Ministers’ decision to impose Brexit import checks on 30 April will lead to shortages of some foods, flowers and herbs, industry leaders have warned.

In the week after the government was accused of blindsiding the British food industry by giving 27 days’ notice that every consignment of items such as camembert, steak, tulips and chives would be subject to fees of up to £145, small retailers such as delis and farm shops have been scrambling to make sure they still have products to sell.

But they say some EU exporters have already decided that they have had enough of British red tape and are either pausing supply operations or have given up completely.

Food wholesalers and trade associations have told the Observer of suppliers in EU countries who are already looking at other markets instead of the UK.

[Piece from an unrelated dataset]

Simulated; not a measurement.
{"formula": "PbVO2(SeO3)F", "space_group": "Pbca", "property": "relaxed structure and ground state", "method": {"name": "r²SCAN+rVV10", "program": "dft", "spin_orbit_shift_from": {"band gap": "r²SCAN+rVV10+SOC", "formation energy": "r²SCAN+rVV10+SOC"}, "in_general": "The crystal is relaxed with density functional theory in a plane-wave PAW code, using r²SCAN+rVV10, with spin. That is r²SCAN, a meta-GGA functional, with the nonlocal rVV10 term for dispersion forces. DFT starts from a learned potential's guess (PET-MAD or PET-OMat) where that lies near the starting structure, and from the starting structure too where the guess goes far. A few collinear magnetic orders are tried wherever a moment survives, and the relaxation keeps the starting symmetry unless such an order lowers it. All this is at 0 K, for perfectly ordered crystals, without zero-point energy, spin–orbit coupling or a Hubbard U."}, "structure": {"cell": {"a": 8.086, "b": 12.87, "c": 9.758}, "sites": [["Pb", "8c", 0.144, 0.1768, 0.2379], ["V", "8c", 0.0816, 0.597, 0.9482], ["Se", "8c", 0.1694, 0.5879, 0.5517], ["O", "8c", 0.0448, 0.0171, 0.3724], ["O", "8c", 0.1298, 0.6066, 0.3855], ["O", "8c", 0.1412, 0.1517, 0.5672], ["O", "8c", 0.1754, 0.6679, 0.8351], ["O", "8c", 0.2295, 0.0423, 0.0542], ["F", "8c", 0.0971, 0.7038, 0.0973]], "relaxed_in": "r²SCAN+rVV10", "starting_structure": "a measured one from the Crystallography Open Database", "before_relaxation": {"space_group": "Pbca", "cell": {"a": 8.147, "b": 13.026, "c": 9.812}, "sites": [["Pb", "8c", 0.142, 0.1733, 0.2343], ["V", "8c", 0.0827, 0.5972, 0.9502], ["Se", "8c", 0.1724, 0.5891, 0.55], ["O", "8c", 0.0449, 0.0155, 0.3717], ["O", "8c", 0.1336, 0.6076, 0.3845], ["O", "8c", 0.1411, 0.152, 0.5681], ["O", "8c", 0.1766, 0.6664, 0.8364], ["O", "8c", 0.2279, 0.04, 0.054], ["F", "8c", 0.0977, 0.7014, 0.0997]]}}, "values": {"volume_Å3_per_atom": 14.1, "density_g_per_cm3": 5.7, "formation_energy_eV_per_atom": -1.891, "cohesive_energy_eV_per_atom": 4.77, "band_gap_eV": 2.91, "least_direct_gap_eV": 2.91, "formation_energy_with_spin_orbit_eV_per_atom": -1.849, "band_gap_with_spin_orbit_eV": 2.87, "magnetic_order": "none"}, "measured": ["Measured at an unlisted temperature: a = 8.147 Å, b = 13.026 Å and c = 9.812 Å (Cao et al., Inorganic Chemistry, 2014; COD 4340647). The relaxed volume is 2.5% smaller. In the measured cell, the relaxed fractional coordinates put every atom within 0.06 Å of its measured place."], "notes_on_the_results": {"notes": ["Relaxed PbVO₂(SeO₃)F: space group Pbca, 72 atoms in the primitive cell, 14.10 Å³ per atom, 5.70 g/cm³", "Neighbours: Pb has 6 O at 2.50 to 2.77 Å and 2 F at 2.53 and 2.55 Å [1 more O at 3.23 Å]. V has 5 O (2 at 1.62 to 1.67, 2 at 1.94 to 1.97 and 1 at 2.27 Å, the nearest two 106° apart) and 1 F at 2.01 Å [VO₅F octahedron, uneven bonds, angles 77 to 106°]. Se has 3 O (1 at 1.67, 1 at 1.74 and 1 at 1.75 Å) [SeO₃ trigonal pyramid]. O1 has 2 V at 1.67 and 2.27 Å (98° apart) and 1 Pb at 2.57 Å. O2 has 1 Se at 1.67 Å and 2 Pb at 2.50 and 2.68 Å. O3 and O5 have 1 Se at 1.74 to 1.75 Å, 1 V at 1.94 to 1.97 Å (Se–O–V 123 to 130°) and 1 Pb at 2.59 to 2.77 Å. O4 has 1 V at 1.62 Å and 1 Pb at 2.65 Å (V–O–Pb 158°). F has 1 V at 2.01 Å and 2 Pb at 2.53 and 2.55 Å. The shortest V–V distance is 3.00 Å and Pb–V 3.71 Å.", "Formation energy: −1.891 eV per atom, from fcc Pb (space group Fm-3m), bcc V (space group Im-3m), trigonal Se (space group P3_121), O₂ molecules and F₂ molecules.", "Magnetism: no moments survive from a start with parallel spins.", "Band gap (r²SCAN+rVV10): 2.91 eV, direct, at Γ. The conduction bands are as low at a point near k = (0, 0, 0.33), to within 0.01 eV. Here k is in the reciprocal axes of the conventional cell.", "Band gap in r²SCAN+rVV10, with spin–orbit coupling: 2.87 eV, against 2.91 eV without it. With it the gap is direct, or nearly so.", "In r²SCAN+rVV10 the coupling raises the formation energy by 0.042 eV per atom, to −1.849."]}, "run_times": {"this_calculation": ["The learned potential PET-OMat, first guess at the structure, which DFT may not use (72 atoms): 13 s on 4 vCPUs (Intel Xeon).", "r²SCAN+rVV10 single point, 2 runs (72 atoms): 28 s (8 k-points) and 34 s (12 k-points, spin-polarised) on 16 vCPUs (Intel Xeon).", "r²SCAN+rVV10 relaxation, 2 runs (72 atoms): 57 s (54 k-points, 2 steps) and 77 s (12 k-points, 11 steps) on 16 vCPUs (Intel Xeon).", "r²SCAN+rVV10 single point with band energies, 3 runs (72 atoms, 12 k-points): from 30 s (bands at 7 k-points) to 77 s (bands at 48 k-points) on 16 vCPUs (Intel Xeon), summing to 2.6 min.", "r²SCAN+rVV10+SOC single point with band energies (72 atoms, 8 k-points, bands at 12 k-points): 2.0 min on 16 vCPUs (Intel Xeon).", "Together these used 2.1 vCPU-hours."]}}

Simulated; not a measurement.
{"formula": "WCrMnGa", "space_group": "F-43m", "property": "relaxed structure and formation energy", "method": {"name": "r²SCAN", "program": "dft", "known_error": "On magnetic metals in our tests, it missed measured formation enthalpies by 0.08 eV per atom and volumes by 2% on average. Its competing phases and elements may have used any of our builds. Put on one zero, their energies agreed within 0.13 meV per atom in nine of ten, but about one magnetic run in fifty ended in another state."}, "notes": ["A learned potential took the relaxation's first steps, and DFT finished it. No distortion of lower symmetry was looked for, except any that an order of spins or orbitals brings, so the crystal may be unstable against one.", "The values with spin–orbit coupling rest on a further run, with no atom moved and the spins started along c. All the others leave it out.", "The hull is built from a list of measured and predicted phases of these elements, in the same method. Most of those were relaxed by a learned potential and then loosely by DFT, which in a few left the potential's cell as it was.", "In our tests the cohesive energies of 22 transition metals missed by 0.4 eV per atom on average, and a compound carries its elements' errors in proportion.", "The states at the Fermi level are averaged over about 0.1 eV.", "Our list of phases has no other structure of this formula, so none was compared.", "r²SCAN puts the magnetic metals Cr, Fe and Co too low in energy beside many of their compounds, so one that has been made can seem unstable, most of all where that element is among its competing phases. In our tests, the formation energies of CoSb, Co₂P, Zr₂Co, HfCo₂, FeGe, FeSi and Cr₃Si lay about 0.1 to 0.2 eV per atom above measured ones, but those of Pt's alloys with Cr or Fe (CrPt₃, FePt, FePt₃ and Fe₃Pt) lay about as far below.", "r²SCAN can give a metal moments that are too large, or that the real one lacks, and can choose the wrong order."], "structure": {"cell": {"a": 5.934}, "sites": [["W", "4a", 0, 0, 0], ["Cr", "4c", 0.25, 0.25, 0.25], ["Mn", "4d", 0.75, 0.75, 0.75], ["Ga", "4b", 0.5, 0.5, 0.5]], "relaxed_in": "r²SCAN", "before_relaxation": {"source": "a calculated one from the Open Quantum Materials Database", "space_group": "F-43m", "cell": {"a": 5.959}, "sites": [["W", "4a", 0, 0, 0], ["Cr", "4c", 0.25, 0.25, 0.25], ["Mn", "4d", 0.75, 0.75, 0.75], ["Ga", "4b", 0.5, 0.5, 0.5]]}}, "values": {"formation_energy_eV_per_atom": 0.089, "energy_above_hull_meV_per_atom": 207, "cohesive_energy_eV_per_atom": 4.29, "band_gap_eV": 0.0, "states_at_fermi_level_per_eV_per_atom": 0.77, "unenhanced_sommerfeld_coefficient_mJ_per_K2_per_mol_of_atoms": 1.81, "density_g_per_cm3": 11.46, "volume_Å3_per_atom": 13.06, "magnetic_order": "ferrimagnetic", "kind_of_order_is_decided_in_this_method": true, "net_moment_μB_per_formula_unit": 2.0, "formation_energy_with_spin_orbit_eV_per_atom": 0.098, "band_gap_with_spin_orbit_eV": 0.0, "states_at_fermi_level_with_spin_orbit_per_eV_per_atom": 0.76, "dimensions_of_bonding": 3, "is_polar": false, "nearest_neighbours_Å": {"Cr–Ga": 2.57, "W–Cr": 2.57, "W–Mn": 2.57}, "neighbours": {"W": "4 Mn at 2.57 Å, 4 Cr at 2.57 Å and 6 Ga at 2.97 Å", "Cr": "4 W at 2.57 Å, 4 Ga at 2.57 Å and 6 Mn at 2.97 Å", "Mn": "4 W at 2.57 Å, 4 Ga at 2.57 Å and 6 Cr at 2.97 Å", "Ga": "4 Cr at 2.57 Å, 4 Mn at 2.57 Å and 6 W at 2.97 Å"}, "lowest_mixture_of_other_formulas": [{"formula": "MnGa", "space_group": "P4/mmm", "share_of_atoms": 0.5, "formation_energy_eV_per_atom": -0.236, "structure_is_from": "the Materials Project"}, {"formula": "Cr", "share_of_atoms": 0.25}, {"formula": "W", "share_of_atoms": 0.25}], "energy_above_that_mixture_meV_per_atom": 207}, "notes_on_the_results": {"notes": ["The formation energy is relative to bcc W, antiferromagnetic bcc Cr, antiferromagnetic δ-Mn (lower in r²SCAN than its usual form) and α-Ga."]}, "run_times": {"relaxation_and_ground_state": ["The learned potential PET-OMat, first guess at the structure, which DFT may not use (4 atoms): 9 s on 4 vCPUs (AMD EPYC).", "r²SCAN single point, 2 runs (4 atoms, spin-polarised): 6 s (6×6×6 k-mesh) and 11 s (8×8×8 k-mesh, light settings) on 4 vCPUs.", "r²SCAN relaxation, 3 runs (4 atoms, 9×9×9 k-mesh, spin-polarised): from 5 s to 11 s (both of those: 2 steps) on 4 vCPUs (AMD EPYC), summing to 23 s.", "r²SCAN relaxation, 4 runs (spin-polarised): from 12 s (4 atoms, 16×16×16 k-mesh, 4 steps) to 18 s (8 atoms, 392 k-points, 6 steps) on 16 vCPUs, summing to 57 s.", "r²SCAN single point, 15 runs (light settings): from 4 s (4 atoms, 9×9×9 k-mesh, spin-polarised) to 29 s (8 atoms, 432 k-points, spin-polarised) on 4 vCPUs, summing to 2.6 min.", "r²SCAN single point with band energies, 2 runs (4 atoms, 16×16×16 k-mesh, spin-polarised): 11 s (bands at 5 k-points) and 25 s (bands at 145 k-points) on 4 vCPUs (AMD EPYC).", "r²SCAN single point with density of states (4 atoms, 14×14×14 k-mesh, spin-polarised): 13 s on 4 vCPUs (AMD EPYC).", "r²SCAN+SOC single point with density of states (4 atoms, 14×14×14 k-mesh): 34 s on 16 vCPUs (Intel Xeon).", "Together these used 41 vCPU-minutes."]}}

Since 2020, importers have had to deal with mounting levels of Brexit bureaucracy, including phytosanitary certificates, plant passports, import licences and export health certificates. Next month, they will have another form to fill out for animal products, plants and herbs and must pay a “common user charge” (CUC) of up to £145 per consignment.

Ministers say this is only intended to cover the costs of new facilities, including a £154m inland border control site at Sevington in Kent, and not generate a profit.

However, the Cold Chain Federation (CCF), a trade body for suppliers, estimates the government will reap a Brexit dividend of £60m, and the process will add £1bn to the cost of importing chilled food and plants.

The insurer Allianz Trade said last week that overall food import costs would rise by 10% in the first year of the new regime.

In a letter to Steve Barclay, the environment secretary, the CCF’s chief executive, Phil Pluck, said that after UK exporters became subject to new rules in 2021, “many smaller cold-chain UK warehouses and distributors found the administration too onerous and ceased to operate”.

The new border rules mean “the effect on both European partners and UK firms may be similar”, Pluck said, calling for a delay to border checks.

Nigel Jenney, chief executive of the Fresh Produce Consortium, said the government had failed to recognise that importing food was a rapid, overnight process, and that some importers would pay more in fees than the amount they make from shipping food.

He said ministers could have reduced costs for some importers by allowing them to use some of the UK’s 41 “control points” – privately operated border checks.

But government inspectors will not be available overnight, when most fresh food is delivered, forcing importers to use Sevington, he said.